■ Exercise instructions ■
In the document excerpt on the legal meaning of the word "reasonable", what was the reason for the dismissal of the teacher in the example Warrington L.J. gave?

Revision as of 11:12, 20 June 2016

A famous exigesis on the meaning, in law, of the word "reasonable".

Lord Greene MR had this to say:

For instance, a person entrusted with a discretion must, so to speak, direct himself properly in law. He must call his own attention to the matters which he is bound to consider. He must exclude from his consideration matters which are irrelevant to what he has to consider. If he does not obey those rules, he may truly be said, and often is said, to be acting “unreasonably.” Similarly, there may be something so absurd that no sensible person could ever dream that it lay within the powers of the authority. Warrington L.J. in Short v. Poole Corporation [1926] Ch 66, 90, 91 gave the example of the red-haired teacher, dismissed because she had red hair. That is unreasonable in one sense. In another sense it is taking into consideration extraneous matters. It is so unreasonable that it might almost be described as being done in bad faith; and, in fact, all these things run into one another.

■ Source material ■
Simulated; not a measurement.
{"formula": "BaAgScS3", "space_group": "Pnma", "property": "point defect", "of": {"defect": "Ba on Sc's site"}, "method": {"name": "r²SCAN supercell at one k-point, searched from several starting structures in PBEsol, corrected for its size, and set against HSE06's band edges", "program": "VASP 6.6.1, with our DFT code for the band edges and the permittivity, and pydefect 0.10.1 for the correction"}, "notes": ["Charges from +1 to −1 were calculated, in a supercell of 72 atoms whose images lie 10.1 Å apart. There, at one mean-value k-point, away from Γ, VASP relaxed eight defect structures with PBEsol, and then, with r²SCAN, the best at each charge that the defect held. A relaxation stops, often at its first step in the second functional, once it is predicted to gain under 4 meV more in the first or 8 meV in the second, and that gain is counted. One that runs out of steps may have up to 50 meV left. The size correction (after Kumagai and Oba) uses a static permittivity of 13 to 20 by axis.", "Only the nearest neighbours are listed, so longer bonds may be left out.", "The remaining notes are on the crystal's structure and ground state.", "r²SCAN puts Cu's and Ag's filled d levels too high, so such a compound's gap is typically 0.6 to 1.1 eV too narrow, and can close."], "caution": "Some of these results are doubtful; see the notes after them.", "values": {"host_band_gap_eV": 1.88, "stable_charges": [0, -1], "further_charges_may_be_stable": true, "transition_levels": [{"charges": "0/-1", "above_valence_band_eV": null, "below_conduction_band_eV": null}], "formation_energy_with_fermi_level_at_valence_band_top_eV": {"0": null, "-1": 2.36}, "formation_energy_with_fermi_level_in_mid_gap_eV": 1.42, "growth_for_these_energies": {"favours_the_defect": "most", "chemical_potentials_from_elements_at_0_K_eV": {"Ba": -4.89, "Sc": -5.52}, "in_equilibrium_with": ["the phases into which the crystal would decompose, in its place", "solid BaAg₂S₂ from our own calculations", "solid Ba₃Sc₂S₆ from our own calculations", "solid BaAgSc₃S₆ from the Materials Project", "solid Ba₂Ag₈S₇ from the Materials Project"]}, "opposite_growth": {"chemical_potentials_from_elements_at_0_K_eV": {"Ba": -4.56, "Sc": -5.01}, "in_equilibrium_with": ["the phases into which the crystal would decompose, in its place", "elemental Ag", "solid BaAg₂S₂ from our own calculations", "solid Ba₃Sc₂S₆ from our own calculations", "solid BaAgSc₃S₆ from the Materials Project"], "adds_to_formation_energy_eV": 0.17}}, "structure": {"cell": {"a": 13.721, "b": 4.006, "c": 10.132}, "sites": [["Ag", "4c", 0.0047, 0.25, 0.0959], ["Ba", "4c", 0.2651, 0.25, 0.5464], ["Sc", "4c", 0.4837, 0.25, 0.838], ["S", "4c", 0.1073, 0.25, 0.8612], ["S", "4c", 0.136, 0.25, 0.2666], ["S", "4c", 0.4097, 0.25, 0.0684]], "relaxed_in": "r²SCAN", "starting_structure": "a calculated one from the Open Quantum Materials Database"}, "ground_state": {"method": "r²SCAN", "program": "our DFT code", "energy_above_hull_meV_per_atom": 22, "magnetic_order": "none"}, "notes_on_the_results": {"notes": ["Aligned by the mean electrostatic potential, HSE06's valence-band top lies 0.40 eV below r²SCAN's, and its conduction-band bottom 0.23 eV above r²SCAN's, whose gap is 1.26 eV with the supercell's settings. Unless it is said below, a deep level stays put while those edges move, so its depth changes by that edge's shift.", "The level (0/−1) isn't settled: at a charge of 0, the search for a trapped hole found only one that has at most a quarter of its orbital on any one atom, and whose depth this method can't give. It isn't known whether the defect can turn positive.", "At a charge of −1, it has 6 S at 2.92 to 2.99 Å and 2 Ag at 3.17 Å, where Sc had 6 S at 2.55 to 2.69 Å and 2 Ag at 3.17 Å.", "These energies put the crystal 22 meV per atom above its competing phases of other formulas, which is within the functional's error, so it is taken as level with them, which narrows the chemical potentials' range or fixes them.", "These further numbers aren't settled. A state at a charge of 0 isn't counted, since a carrier might trap itself more deeply. If it is counted, then by r²SCAN's own states, at +1, 0 and −1, (0/−1) lies 0.06 eV inside the valence band. A carrier in a wide orbital is counted from its band edge there, and moves with it from r²SCAN to HSE06. The energy of a hole in a wide orbital depends on the cell. At its one k-point, the perfect crystal's highest filled level lies 0.17 eV below the valence-band top. At a charge of 0 the search for a trapped hole found one that is bound by 0.08 eV, but only 13% of it lies on its leading atom. The distortion that traps the hole costs 0.58 eV, so that its light would peak at 1.22 eV.", "These numbers aren't settled, and are only for information. With the Fermi level at the valence-band top, the formation energy came out at 2.33 eV or less at a charge of 0. A bound isn't a run's energy, but that of the next charge with a weakly bound carrier added.", "With the Fermi level at the valence-band top, the formation energy is 2.69 eV at a charge of +1. By these runs that charge is never stable, and in a larger cell the defect may not keep it."], "on_the_method": {"known_error": "This sort of defect wasn't checked systematically, but donors' levels deeper than 0.1 eV were 0.4 eV from measured ones on average, and anion vacancies' 0.6 eV; formation energies were 0.5 eV off for Schottky and Frenkel pairs, nearly all in halides, and a like calculation of neutral oxygen vacancies was 0.8 eV off."}}, "run_times": {"this_property": ["Our DFT code, r²SCAN single point (24 atoms, 20 k-points): 15 s on 4 vCPUs (Intel Xeon).", "Our DFT code, HSE06 single point (24 atoms, 32 k-points): 2.3 min on 32 vCPUs (Intel Xeon).", "Our DFT code, r²SCAN single point with band energies (24 atoms, 63 k-points, bands at 4 k-points): 12 s on 16 vCPUs (Intel Xeon).", "Our DFT code, r²SCAN DFPT Γ-point phonons, permittivity and Born charges with their ground state (24 atoms, 48 k-points, further k-points of its own for the field's response): 4.8 min on 16 vCPUs (Intel Xeon).", "pydefect, finite-size charge corrections, 14 runs: 2 to 4 s each on 4 vCPUs (AMD EPYC), summing to 40 s.", "Its runs, timed or not, include those on the perfect crystal, and any on an element, but not those behind its hull of competing phases."]}}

■ Answer to the exercise ■
She had red hair.